▸ **YOUR OBJECTIVE**
Use the basement insulation thread below to answer these short questions.
(a) What thickness of styrofoam insulation did the original poster tear out?
(b) According to worthy, what does fibrous insulation in the rim joists allow?
(c) How much does a sheet of 4'x8'x2" XPS foam cost Graeme?
::: EXCERPT
I am working on finishing parts of my basement (after a gut).

I tore out 1" styrofoam insulation and some old Fiberglass Batts in the studs.

My plan is this:

1. Caulk all rim joists with spray foam where the sill meets the foundation (poured foundation)

2. Buy Roxul insulation and cut to size for rim joists cavity.

3. Cover Roxul insulation by installing a 1x2 to each side of joist and screwing either (a) cement board or (b) green board. What do you recommend?

4. Glue 2" XPS to walls (do I need to attach any other way?)

5. Frame and electrical

6. Install FG Batts (maybe, not sure if necessary)

7. Drywall (tape, mud, etc)

8. Party

What do you think of this? I know worthy is the best person on the insulation piece and I've read alot. I don't have any moisture problems in the area I'm working in.

Comments (3)

  • worthy
    12 years ago

    Scrap the Roxul. Fibrous insulation in the rim joists allows the buildup of moisture and mould. Instead, use foam or XPS caulked and sealed.

    Gluing XPS to poured walls generally doesn't work as the walls are too irregular. In any case, it may not meet some Codes, which require mechanical attachment. Instead, you can attach each foam board with concrete screws and fender washers or run strapping across multiple foam boards. Fibrous insulation to the interior can add up to R13.65 for a 2x4 wall.

    Use shiplap XPS or tape the seams for optimal airtightness. In some markets, you can obtain XPS in 4' wide sizes.

    Here is a link that might be useful: Building Science Corp. on Rim Joists

  • Graeme
    Original Author
    12 years ago

    worthy,

    I know that in my city, we are currently required to follow the IRC (or at least that's what the building inspectors follow). It's nice to know I don't need to firebreak the foam/xps in the rim joists.

    Do you recommend having the rim joist spray foamed? This is right below my kitchen and the kitchen is the furthest heat run from the furnace. Would this help with heating/cooling this area?

    Can you provide the link to the mechanical attachment document that would help? I am able to get 4'x8'x2" XPS foam for $26 a sheet.

    You should probably "re-do" a basement and have a link to exactly how you would do everything. It would probably save on answers..
::::::
::: DATASET ENTRIES
Relaxed structures: CaLa3Se4

In CaLa3Se4, one Se atom in 16 (next to 2 Ca and 4 La) was replaced by P, S or I. All runs used one cell of 32 atoms, in which the atoms and the lattice relaxed.

P substituting for Se (next to 2 Ca and 4 La) in CaLa3Se4 (Cmmm), 1 in 16, relaxed in r2SCAN:
{"group": "Imm2", "cell": {"a": 12.124, "b": 17.108, "c": 8.61}, "sites": [["Ca", "4d", 0, 0.1207, 0.0092], ["Ca", "4d", 0, 0.3752, 0.9982], ["La", "4c", 0.2421, 0, 0.2497], ["La", "4c", 0.2497, 0.5, 0.2503], ["La", "4d", 0, 0.1219, 0.4922], ["La", "4d", 0, 0.3751, 0.5009], ["La", "8e", 0.2497, 0.2505, 0.7497], ["P", "2a", 0, 0, 0.2487], ["Se", "2a", 0, 0, 0.7573], ["Se", "2b", 0, 0.5, 0.241], ["Se", "2b", 0, 0.5, 0.7573], ["Se", "4d", 0, 0.2484, 0.7586], ["Se", "4d", 0, 0.2513, 0.2411], ["Se", "8e", 0.2447, 0.3749, 0.0001], ["Se", "8e", 0.2456, 0.1253, 0.999]]}

P substituting for Se (next to 2 Ca and 4 La) in CaLa3Se4 (Cmmm), 1 in 16, relaxed in PBEsol:
{"group": "Imm2", "cell": {"a": 11.956, "b": 16.874, "c": 8.488}, "sites": [["Ca", "4d", 0, 0.1209, 0.0086], ["Ca", "4d", 0, 0.3752, 0.9984], ["La", "4c", 0.2432, 0, 0.2494], ["La", "4c", 0.2498, 0.5, 0.2502], ["La", "4d", 0, 0.1224, 0.4929], ["La", "4d", 0, 0.375, 0.501], ["La", "8e", 0.2498, 0.2504, 0.7497], ["P", "2a", 0, 0, 0.2493], ["Se", "2a", 0, 0, 0.7567], ["Se", "2b", 0, 0.5, 0.2417], ["Se", "2b", 0, 0.5, 0.7571], ["Se", "4d", 0, 0.2482, 0.7583], ["Se", "4d", 0, 0.2512, 0.2414], ["Se", "8e", 0.2452, 0.375, 0.9999], ["Se", "8e", 0.2458, 0.1253, 0.9991]]}

S substituting for Se (next to 2 Ca and 4 La) in CaLa3Se4 (Cmmm), 1 in 16, relaxed in r2SCAN:
{"group": "Imm2", "cell": {"a": 12.099, "b": 17.058, "c": 8.604}, "sites": [["Ca", "4d", 0, 0.1222, 0.0063], ["Ca", "4d", 0, 0.3748, 0.9987], ["La", "4c", 0.243, 0, 0.2528], ["La", "4c", 0.2489, 0, 0.7476], ["La", "4d", 0, 0.1203, 0.4948], ["La", "4d", 0, 0.3735, 0.5005], ["La", "8e", 0.2498, 0.2501, 0.7499], ["S", "2a", 0, 0, 0.2399], ["Se", "2a", 0, 0, 0.7618], ["Se", "2b", 0, 0.5, 0.2421], ["Se", "2b", 0, 0.5, 0.7568], ["Se", "4d", 0, 0.2477, 0.7582], ["Se", "4d", 0, 0.2496, 0.2411], ["Se", "8e", 0.2445, 0.3744, 0.9998], ["Se", "8e", 0.245, 0.1244, 0.0001]]}

S substituting for Se (next to 2 Ca and 4 La) in CaLa3Se4 (Cmmm), 1 in 16, relaxed in PBEsol:
{"group": "Imm2", "cell": {"a": 11.931, "b": 16.826, "c": 8.483}, "sites": [["Ca", "4d", 0, 0.122, 0.0065], ["Ca", "4d", 0, 0.3748, 0.9987], ["La", "4c", 0.2439, 0, 0.2515], ["La", "4c", 0.2495, 0, 0.7488], ["La", "4d", 0, 0.1214, 0.4948], ["La", "4d", 0, 0.374, 0.5006], ["La", "8e", 0.2498, 0.25, 0.7499], ["S", "2a", 0, 0, 0.2422], ["Se", "2a", 0, 0, 0.7599], ["Se", "2b", 0, 0.5, 0.2423], ["Se", "2b", 0, 0.5, 0.7568], ["Se", "4d", 0, 0.2476, 0.7578], ["Se", "4d", 0, 0.2498, 0.2413], ["Se", "8e", 0.245, 0.3747, 0.9998], ["Se", "8e", 0.2452, 0.1247, 0.0001]]}

I substituting for Se (next to 2 Ca and 4 La) in CaLa3Se4 (Cmmm), 1 in 16, relaxed in r2SCAN:
{"group": "Imm2", "cell": {"a": 12.194, "b": 17.116, "c": 8.659}, "sites": [["Ca", "4d", 0, 0.1333, 0.9831], ["Ca", "4d", 0, 0.3754, 0.0036], ["I", "2a", 0, 0, 0.2348], ["La", "4c", 0.2381, 0.5, 0.7494], ["La", "4c", 0.2491, 0, 0.7509], ["La", "4d", 0, 0.1308, 0.5128], ["La", "4d", 0, 0.3764, 0.4986], ["La", "8e", 0.2498, 0.2502, 0.2501], ["Se", "2a", 0, 0, 0.7614], ["Se", "2b", 0, 0.5, 0.24], ["Se", "2b", 0, 0.5, 0.762], ["Se", "4d", 0, 0.2491, 0.2416], ["Se", "4d", 0, 0.2558, 0.759], ["Se", "8e", 0.2443, 0.1251, 0.0004], ["Se", "8e", 0.245, 0.3752, 0.0005]]}

I substituting for Se (next to 2 Ca and 4 La) in CaLa3Se4 (Cmmm), 1 in 16, relaxed in PBEsol:
{"group": "Imm2", "cell": {"a": 12.019, "b": 16.877, "c": 8.536}, "sites": [["Ca", "4d", 0, 0.1332, 0.984], ["Ca", "4d", 0, 0.3754, 0.0034], ["I", "2a", 0, 0, 0.2342], ["La", "4c", 0.2392, 0.5, 0.7505], ["La", "4c", 0.2492, 0, 0.7505], ["La", "4d", 0, 0.1298, 0.5118], ["La", "4d", 0, 0.3761, 0.498], ["La", "8e", 0.2497, 0.2501, 0.2503], ["Se", "2a", 0, 0, 0.7615], ["Se", "2b", 0, 0.5, 0.2407], ["Se", "2b", 0, 0.5, 0.7607], ["Se", "4d", 0, 0.2491, 0.2424], ["Se", "4d", 0, 0.2556, 0.7578], ["Se", "8e", 0.2449, 0.1249, 0.0006], ["Se", "8e", 0.2453, 0.375, 0.0007]]}

Relaxed structures from a DFT study of Al on Ti's site in TiO2 (I41/amd)

They can include metastable forms, forms that only their symmetry keeps from distorting, and reference structures, such as a clean host or a free molecule. Many lattices were held, and may come from another functional. Learned potentials proposed many of the starting structures, and made any amorphous part.

A supercell with the defect (1 Al, 108 O and 53 Ti atoms, net moment 1 μB), relaxed in HSE06:
162
Lattice="-3.7775 7.5551 9.5809 -7.5551 3.7775 -9.5809 -13.2214 -1.8888 4.7904" pbc="T T T"
O -15.107 2.824 -6.41
O -11.334 2.843 -6.408
O -7.555 2.837 -6.405
Ti -13.224 2.831 -5.991
Ti -9.45 2.831 -5.986
Ti -5.666 2.832 -5.986
O -13.236 4.724 -5.574
O -9.44 4.725 -5.566
O -17.001 2.828 -4.012
O -13.232 2.836 -4.016
O -9.432 2.838 -4.008
O -5.668 2.833 -4.01
O -9.45 6.611 -4.011
Ti -17.022 4.716 -3.605
Ti -13.261 4.728 -3.603
Ti -9.392 4.735 -3.597
O -15.118 4.727 -3.186
O -11.333 4.697 -3.157
O -7.545 4.729 -3.18
O -16.997 0.944 -1.617
O -5.664 0.944 -1.619
O -1.891 0.932 -1.621
O -13.217 0.957 -1.615
O -9.447 0.961 -1.613
O -20.779 4.723 -1.62
O -17.005 4.723 -1.627
O -13.232 4.728 -1.616
O -9.432 4.73 -1.611
O -5.651 4.723 -1.62
O -13.218 8.475 -1.615
O -9.448 8.478 -1.613
Ti -11.333 4.676 -1.279
Ti -15.11 0.95 -1.199
Ti -7.555 0.95 -1.2
Ti -3.776 0.946 -1.2
Ti -11.333 0.977 -1.172
Ti -18.897 4.722 -1.202
Ti -15.126 4.721 -1.2
Ti -7.536 4.719 -1.202
Ti -11.334 8.484 -1.214
O -18.878 2.834 -0.781
O -15.105 2.833 -0.793
O -7.554 2.834 -0.792
O -3.767 2.835 -0.788
O -18.891 6.611 -0.781
O -15.12 6.611 -0.782
O -7.539 6.61 -0.782
O -11.332 10.375 -0.782
O -11.332 2.874 -0.694
O -11.333 6.56 -0.712
O -15.094 0.942 0.774
O -11.332 0.941 0.8
O -7.568 0.944 0.775
O -3.78 0.945 0.772
O -18.883 4.725 0.776
O -15.12 4.724 0.768
O -7.544 4.723 0.77
O -15.09 8.495 0.781
O -11.334 8.521 0.793
O -11.331 4.673 1
Al -11.329 2.743 1.224
Ti -18.838 2.836 1.195
Ti -15.026 2.834 1.191
Ti -7.634 2.835 1.194
Ti -3.806 2.839 1.193
Ti -22.658 6.624 1.189
Ti -18.883 6.611 1.195
Ti -15.111 6.603 1.194
Ti -7.545 6.6 1.195
Ti -11.33 6.73 1.233
Ti -15.109 10.391 1.194
Ti -11.331 10.441 1.204
O -16.988 2.831 1.611
O -5.669 2.834 1.614
O -13.187 2.868 1.569
O -9.474 2.869 1.569
O -20.777 6.614 1.617
O -16.995 6.614 1.613
O -13.206 6.553 1.61
O -9.458 6.552 1.61
O -13.221 10.397 1.618
O -15.079 2.832 3.149
O -11.331 2.757 3.133
O -11.332 -0.943 3.175
O -7.582 2.829 3.151
O -3.784 2.83 3.172
O -18.883 6.608 3.173
O -15.102 6.614 3.167
O -7.559 6.612 3.167
O -11.332 6.686 3.205
Ti -13.221 -0.952 3.574
Ti -9.444 -0.951 3.59
Ti -16.976 2.832 3.57
Ti -13.18 2.827 3.571
Ti -9.481 2.829 3.573
Ti -5.681 2.832 3.561
Ti -1.898 2.835 3.586
Ti -20.777 6.605 3.593
Ti -16.996 6.612 3.594
Ti -13.221 6.604 3.608
Ti -9.444 6.603 3.606
Ti -5.666 6.612 3.59
O -13.237 0.937 4.007
O -9.433 0.934 4.007
O -16.979 4.721 4.005
O -13.189 4.723 4.009
O -9.472 4.719 4.006
O -5.678 4.715 4.005
O -20.775 8.491 4.012
O -16.988 8.5 4.01
O -13.24 8.506 4.015
O -9.428 8.502 4.012
O -13.225 -0.942 5.567
O -16.997 2.834 5.562
O -13.21 2.834 5.557
O -9.465 2.831 5.555
O -5.664 2.829 5.566
O -20.798 6.603 5.573
O -16.991 6.611 5.566
O -13.237 6.611 5.571
O -9.437 6.605 5.567
O -5.666 6.603 5.564
Ti -13.241 0.964 5.979
Ti -16.989 4.714 5.982
Ti -13.225 4.724 5.988
Ti -9.45 4.711 5.986
Ti -5.675 4.71 5.979
Ti -20.774 8.494 5.989
Ti -16.991 8.5 5.991
Ti -13.227 8.513 5.992
Ti -9.443 8.502 5.986
O -15.113 0.949 6.406
O -11.34 0.94 6.399
O -18.887 4.722 6.402
O -15.109 4.716 6.403
O -11.335 4.728 6.407
O -7.555 4.714 6.403
O -3.779 4.714 6.416
O -22.667 8.506 6.408
O -18.886 8.49 6.404
O -15.111 8.528 6.417
O -11.334 8.492 6.404
O -7.554 8.502 6.401
O -16.998 4.721 7.962
O -13.224 4.723 7.964
O -9.444 4.717 7.962
Ti -15.112 4.734 8.396
Ti -11.336 4.725 8.384
Ti -7.557 4.719 8.384
O -15.112 2.833 8.799
O -18.887 6.607 8.798
O -15.109 6.629 8.801
O -11.332 6.61 8.799
O -7.554 6.606 8.799
O -15.114 4.72 10.351
O -11.33 4.721 10.357
Ti -18.889 6.607 10.772
Ti -11.332 6.613 10.774
Ti -15.104 6.654 10.775
O -17.001 6.601 11.198
O -13.218 6.6 11.197
O -9.442 6.609 11.191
::::::
▸ **PROBLEM SOLUTION**
(a) 1"
(b) The buildup of moisture and mould.
(c) $26